News Breakthrough Allows for Mass Production of 25 Exabyte 2-Inch Diamond Wafers

gggplaya

Distinguished
No mention of long term storage? Can this be used to archive data? Companies want a good way to store their data for hundreds of years, current long term media is very limited in storage capacity.
 

Giroro

Distinguished
Jan 22, 2015
1,159
581
20,190
13
Why does Quantum computing need so much storage?
Is Quantum storage different than regular storage?
Can this technology be used for regular computer storage?
What is the storage density/capacity of a silicon wafer of this size?
What kind of storage is this? ReWritable? WORM?
 

jkflipflop98

Distinguished
Feb 3, 2006
1,858
319
20,170
3
A couple of my engineers were messing around a while back with a atomic layer deposition tool in the factory and they managed to make a massive 12 inch diamond that was atomically perfect.
 

hermitboy

Distinguished
Feb 11, 2013
9
1
18,515
0
The difference between 2 inches and 55mm is quite significant. Which is it?
The difference comes from the fact that the previous versions could only be 4mm - the 2" listed is said to be 55mm

So the comparison is between 4mm and 55mm, not 2" and 55mm (which is functionally equal)
 
Why does Quantum computing need so much storage?
Is Quantum storage different than regular storage?
Can this technology be used for regular computer storage?
What is the storage density/capacity of a silicon wafer of this size?
What kind of storage is this? ReWritable? WORM?
Probably because of the amount of data it can process in time. You will need a huge chunk of storage to feed new data to the quantum processor.

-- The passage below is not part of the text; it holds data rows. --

V3SiN (Cmcm, No. 63), neutral point defect Vac_N by DFT-PBEsol => change in total supercell magnetisation on introducing a vacancy 0.00 Bohr magnetons
La5N4 (Immm, No. 71), neutral point defect V_N by DFT-r2SCAN => change in total supercell magnetisation on introducing a vacancy 0.00 Bohr magnetons
MgRuO4 (I41md, No. 109), neutral point defect V_O by DFT-r2SCAN => change in total supercell magnetisation on introducing a vacancy 1.98 Bohr magnetons
cubic silver phosphate, neutral point defect V_O by DFT-HSE06 => change in total supercell magnetisation on introducing a vacancy 0.00 Bohr magnetons
MnSnSb2O8 (Cmmm, No. 65), neutral point defect V_O by DFT-r2SCAN => change in total supercell magnetisation on introducing a vacancy 0.26 Bohr magnetons
chalcopyrite cadmium silicon arsenide (I-42d, No. 122), neutral point defect V_Cd by DFT-r2SCAN (remark: unsure) => change in total supercell magnetisation on introducing a vacancy 0.00 Bohr magnetons
MgCdSe2 (Pna21, No. 33), neutral point defect V_Se by r²SCAN+rVV10 => change in total supercell magnetisation on introducing a vacancy 0.00 Bohr magnetons
TaWTe4 (Pmn21), neutral W vacancy by r²SCAN+rVV10 => change in total supercell magnetisation on introducing a vacancy 0.00 Bohr magnetons
NaCaPt2Ge (Cc, No. 9), neutral point defect V_Ca by DFT-r2SCAN => change in total supercell magnetisation on introducing a vacancy 0.00 Bohr magnetons
rhombohedral perovskite lanthanum gallate, neutral point defect V_O by DFT-r2SCAN => change in total supercell magnetisation on introducing a vacancy 0.00 Bohr magnetons
O'3-NaNiO2 (C2/m), neutral Ni vacancy by r²SCAN+U => change in total supercell magnetisation on introducing a vacancy 0.00 Bohr magnetons
KCu2S3 (P21/c, No. 14), neutral point defect V_Cu by DFT-r2SCAN => change in total supercell magnetisation on introducing a vacancy 0.00 Bohr magnetons
Ag6SiO4(SeO4) (I41/amd, No. 141), neutral point defect V_Ag by DFT-r2SCAN => change in total supercell magnetisation on introducing a vacancy 0.00 Bohr magnetons
CuHg2BS4 (I-4, No. 82), neutral point defect V_Hg by DFT-r2SCAN => change in total supercell magnetisation on introducing a vacancy 0.01 Bohr magnetons
cubic calcium metasilicate perovskite, neutral point defect V_O by DFT-r2SCAN => change in total supercell magnetisation on introducing a vacancy 0.00 Bohr magnetons
TbWB4 (Pbam, No. 55), neutral point defect V_Tb by DFT-r2SCAN (remark: 4f moments left out) => change in total supercell magnetisation on introducing a vacancy 0.00 Bohr magnetons
KCuO2 (potassium cuprate(III)) (Cmcm, No. 63), neutral point defect V_O by DFT-r2SCAN => change in total supercell magnetisation on introducing a vacancy 0.00 Bohr magnetons
Mg7NiO8 (P4/mmm, No. 123), neutral point defect V_O by r²SCAN+U => change in total supercell magnetisation on introducing a vacancy 0.00 Bohr magnetons
InSe (indium monoselenide) (I4/mmm, No. 139), neutral point defect V_In by DFT-r2SCAN => change in total supercell magnetisation on introducing a vacancy 0.00 Bohr magnetons
olivine-type lithium zinc bromide, neutral point defect V_Zn by r²SCAN+rVV10 => change in total supercell magnetisation on introducing a vacancy 0.00 Bohr magnetons
Ba3Sr4O7 (R-3m, No. 166), neutral point defect V_O by DFT-r2SCAN => change in total supercell magnetisation on introducing a vacancy 0.00 Bohr magnetons
Bi2Sn3Se6 (R-3m), neutral Se vacancy by DFT-r2SCAN => change in total supercell magnetisation on introducing a vacancy 0.00 Bohr magnetons
MgCdZn2Te4 (I-42m), neutral Te vacancy by r²SCAN+rVV10 => change in total supercell magnetisation on introducing a vacancy 0.00 Bohr magnetons
Ag2HgSnTeS3 (Cm, No. 8), neutral point defect V_Ag by r²SCAN+rVV10 => change in total supercell magnetisation on introducing a vacancy 0.00 Bohr magnetons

But Im not expert, so perhaps someone else can share more accurate info/explanation.
 

hermitboy

Distinguished
Feb 11, 2013
9
1
18,515
0
It's a near 10% difference. In no situation is that functionally equal in engineering terms.
Okay, my bad - I wasn't reading this from an engineering perspective. I don't deal in conversions very often so I took the provided conversion at face value. (blame me for assuming the article got it correct and thought that 2" = ~55mm.... not realizing the 2" = 50.8mm...)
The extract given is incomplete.